A recent case with the Employment Appeal Tribunal (EAT) has resulted in success for workers. It was decided that overtime should be taken into account when calculating holiday pay. The finality of the decision is as yet unclear, but if the ruling sticks, then it will have serious financial implications for the companies affected.
Those workers who brought forward the case found themselves at a disadvantage when compared to those working similar hours on full time contracts. Whilst working the same hours, due to their contract they did not qualify for extra paid holidays.
Originally, it was suggested that claims for unpaid holiday pay could reach back six years, however the EAT made the decision that if an unbroken stretch of three months existed between underpayments, then employees could not claim for any period prior.
The Government and business groups such as the CBI and FSB expressed concern regarding the ruling, as it would require any claims to be backdated for the duration of the employee’s time with the company. Barring the three-month rule, this could result in significant charges and it remains unclear to whether or not this ruling would apply to voluntary overtime.
If this were the case, it would require a number of UK employers to change their current business model in relation to staff.

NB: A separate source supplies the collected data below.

Computed values

Heusler Co₂GeTi(110) surface / RPBE (remark: on (110), next to Co and Ti) / dissociative chemisorption energy of NH₃ with fragments on neighbouring sites at the RPBE level -1.39 eV
CaF₆Sn₂ (P-1, No. 2) / r2SCAN+rVV10 / bulk modulus 28 GPa
magnesium thiogallate(011) surface (Imma, No. 74) / r2SCAN meta-GGA (remark: perhaps lowered by a distortion) / specific surface energy 0.24 J/m^2
F₄₈PdSn₈Sr₇ (Fm-3m, No. 225) / r2SCAN0 / ρ_calc 3.31 g cm⁻³ / formation energy ΔEcp relative to the most competing phases 15 meV/atom
Ca2CuGe2 (C2/m) / r2SCAN+rVV10 / net spin moment 0.00 μ_B/atom
Nb2GaC MAX phase (P63/mmc) / GGA-PBEsol / elastic shear modulus 115 GPa / Young's modulus of elasticity 287 GPa
V4C (I41/amd) / r2SCAN meta-GGA / E_f -0.25 eV per atom
CuNiV4O12 (C2) / HSE06 hybrid DFT (remark: the magnetic order is undecided) / highest magnetic moment on any atom 1.71 Bohr magnetons / net magnetization 0.15 T / magnetic energy difference ΔE = E_other − EFM (lowest-energy other order) 0.0 meV per magnetic atom
ErFe₃Ge₂ (P6/mmm, No. 191) / r2SCAN meta-GGA / average vacancy-set energy 1.97 eV
Sr2GaSbO6 (C2/m) / r2SCAN+rVV10 / electron density-of-states effective mass 0.32 m_e / hole density-of-states effective mass 5.33 m_e / closest approach in energy of the next band to the lowest conduction band in the vicinity of the CBM 3.98 eV / m*e along the lightest axis 0.29 m_e / heaviest principal electron mass 0.34 m_e / splitting between the spin-up and spin-down conduction band minima 0.00 eV
BiMn₂O₆ (P-31m, No. 162) / HSE06 hybrid DFT / calculated electronic band gap 0.00 eV
ilmenite-type sodium bismuthate / HSE06 hybrid DFT / calculated smallest direct gap 2.76 eV
H₄Ni₃O₅ (P-3m1, No. 164), start: r²SCAN / DFT (r2SCAN) / band gap of the r2SCAN starting point for G0W0 2.87 eV
Cs₂HgSiTe₄(100) surface (I-42m, No. 121) / r2SCAN+rVV10 / specific surface energy 0.28 J/m^2
LaAsP4 (P21/m) / r2SCAN+rVV10 / elastic shear modulus 30 GPa / Young's modulus of elasticity 77 GPa
CoNi₂O₂₄P₆Ti₃ (R3, No. 146) / r2SCAN+U (remark: the magnetic order is undecided) / net spin moment 0.03 μ_B/atom
GePtY₂(100) surface (P2₁/m, No. 11) / r2SCAN meta-GGA / specific surface energy 0.98 J/m^2
cadmium tetraphosphide (P2₁/c, No. 14) / HSE06 hybrid DFT / calculated smallest direct gap 1.21 eV; vs observed: optical gap 1.0 eV (monoclinic, polycrystal, 300 K, optical absorption edge)
NaTl-type LiZn (Fd-3m), (331) surface / GGA-PBEsol / work function φ 3.39 eV
O₁₀U₂Y₃ (C2/m, No. 12) / HSE06 hybrid DFT / calculated smallest direct gap 1.79 eV
KPd₂(111) surface (Fd-3m, No. 227) / r2SCAN meta-GGA / specific surface energy 0.71 J/m^2
orthorhombic bismuth vanadate / r2SCAN meta-GGA / mean atomic volume 13.3 A^3/atom; vs observed: volume 13.51 Å³/atom (diffraction)
WC-type hafnium monosulfide (P-6m2, No. 187) / r2SCAN meta-GGA / elastic shear modulus 101 GPa / Young's modulus of elasticity 251 GPa
CTi₆(10-10) surface (P-31m, No. 162) / RPBE / ΔE_H (RPBE) -0.84 eV
hafnium indium carbide MAX phase(0001) surface / r2SCAN meta-GGA / specific surface energy 1.85 J/m^2
CaCl₈Li₆ (Fm-3m, No. 225) / HSE06 hybrid DFT / calculated smallest direct gap 7.50 eV
barium thiosilicate (Pnma, No. 62) / r2SCAN meta-GGA / E_f -1.89 eV per atom
TlSrAsO4 (P212121) / PBEsol ΔSCF, scaled to measurement / estimated lowest 4f→5d absorption energy of Ce³⁺ 3.64 eV
BaCu₄Ge₂(0001) surface (R-3m, No. 166) / the study of adsorption in HSE06 (starting from r2SCAN's structures) / hybrid-DFT (HSE06) adsorption energy for *H -0.341 eV / E_ads of CO (HSE06) -0.49 eV / ΔE_ads(H) − ΔE_ads(CO) (HSE06) 0.15 eV
BaCa₇O₄₀Sn₁₆ (Fmm2, No. 42) / a learned potential, harmonic, on a structure that the potential relaxed and DFT didn't / wavenumber of the lowest-lying q = 0 optical phonon computed with an ML potential (negative for an unstable mode) -61 cm⁻¹ / maximum phonon frequency at Γ from a machine-learned interatomic potential (no NAC) 789 cm⁻¹ / lowest vibrational wavenumber among modes that double the unit cell (machine-learned force field, negative when imaginary) -62 cm⁻¹ / most negative phonon frequency (MLIP, 0 if no imaginary modes) -62 cm⁻¹ / maximum phonon frequency (machine-learning potential) 792 cm⁻¹
Al₇O₄₈TiW₁₂ (P1, No. 1) / HSE06 hybrid DFT / calculated electronic band gap 2.38 eV
vanadium dioxide(B) / r2SCANh (remark: the magnetic order is undecided) / highest magnetic moment on any atom 0.86 Bohr magnetons / net magnetization 0.34 T / magnetic energy difference ΔE = E_other − EFM (lowest-energy other order) 0.0 meV per magnetic atom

CBI director generalJohn Cridland said: This is a real blow to UK businesses now facing the prospect of punitive costs potentially running into billions of pounds – and not all will survive, which could mean significant job losses.
Given the financial implication for companies, it is very likely that any successful ruling will be appealed. Whilst large businesses would be able to absorb the cost, small businesses would be more hard-pressed to adapt to the changes, especially with a properly established workforce.